Management guru Peter Drucker is famous for saying “What is measured gets managed.”  When you set up your sales team, it is important to establish the correct benchmarks so that you produce the outcomes you desire.

The first criteria for measuring success is knowing your goal.  This is not as easy as it might seem at first blush.  Here are some of the objectives companies we have worked with have defined:

● Increasing Revenue – Perhaps the first thing that comes to the mind of every sales manager, increasing the amount the company sells.
● Accelerating the Sales Cycle – Getting revenue in the door faster is an important objective for many companies.  The longer the sales cycle the higher your costs of sales.  By accelerating the sales cycle, your cost of sales goes down and residual revenues are captured sooner – creating a positive impact on both the top and bottom line.
● Slowing Down the Leaky Bucket – Firm’s with mature product offerings often find that these products receive less share of voice from their sales organization. While newer product offerings may dominate most of your sales teams’ conversations with health care providers, mature products are often highly profitable.  As mature product offerings move towards the end of the life, year-over-year mature product segment losses begin to grow (i.e. – the “Leaky Bucket”). The more the bucket leaks, the harder it is to fill the void with additional new product sales. If a cost effective inside sales initiative can reduce losses on a $200MM segment from 10% to 5%, an additional $10MM in revenues can be realized.

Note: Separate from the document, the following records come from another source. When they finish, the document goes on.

Values estimated by a neural network for possibly hypothetical materials

Calculations on CsAgPbS<sub>3</sub> (P2<sub>1</sub>/m) with ML-r2SCAN yield a mean electron mass of 0.5 m_e.

Calculations on K2Na4Y3Bi3S12 (P-1) with ML-r2SCAN+rVV10 yield a mean electron mass of 0.7 m_e.

Calculations on BaBe<sub>2</sub>As<sub>2</sub> (I4/mmm) with ML-r2SCAN yield a mean electron mass of 0.4 m_e.

With ML-r2SCAN+rVV10, we obtain for C<sub>17</sub>H<sub>19</sub>NO<sub>3</sub> (P2<sub>1</sub>) a mean electron mass of 8 m_e.

Calculations on C<sub>13</sub>H<sub>9</sub>FP<sub>4</sub>O<sub>4</sub> (P-1) with ML-r2SCAN+rVV10 yield a mean electron mass of 6 m_e.

Calculations on AsCr(PO<sub>4</sub>)<sub>2</sub> (P-3m1) with ML-r2SCAN+U yield a mean electron mass of 1.7 m_e.

With ML-r2SCAN, we obtain for Ca<sub>2</sub>TeNpO<sub>8</sub> (P2/m) a mean electron mass of 5 m_e.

Once the primary goal is established, the next step is to quantify that objective in terms of Return on Investment. This can be stated in sales growth, cost reduction, or cost avoidance numbers.

It is important to establish both lead and lag measures. The lag measures are the end results. The lead measures are the predictors of success. Some lead measures can include:

● Accounts Qualified – How many accounts have been identified and qualified?
● Meetings Set – This helps you determine if you are getting high quality leads. If many of your leads turn into meetings,  you have a quality lead generation system.
● Number of Opportunities in the Pipeline – Continuously adding to the pipeline is essential for inside sales representatives. Consistency is key.  Are you creating enough opportunities to achieve your revenue goals and justify your inside sales investment?
● Dollar Value of Sales in the Pipeline – Equally important is the amount of revenue you can generate from the business in the months ahead. You should establish a baseline of how many dollars in opportunities must initiate each month to realize the results you desire.

It is important to align your inside sales and field sales teams toward your goals. This requires having a Sales Manager who can see the big picture and who can align meaningful measurements for both teams.

The sales program should always be based on ROI. The sales manager should use scorecards to track lead measures. Incentivize individual sales representatives to achieve the benchmarks that lead toward the company’s overall objectives.

When a sales manager designs a sales program with the company’s ROI in mind and establishes meaningful benchmarks for individual representatives or business process outsource sales organizations, they will ultimately facilitate success for both their employees and for their company.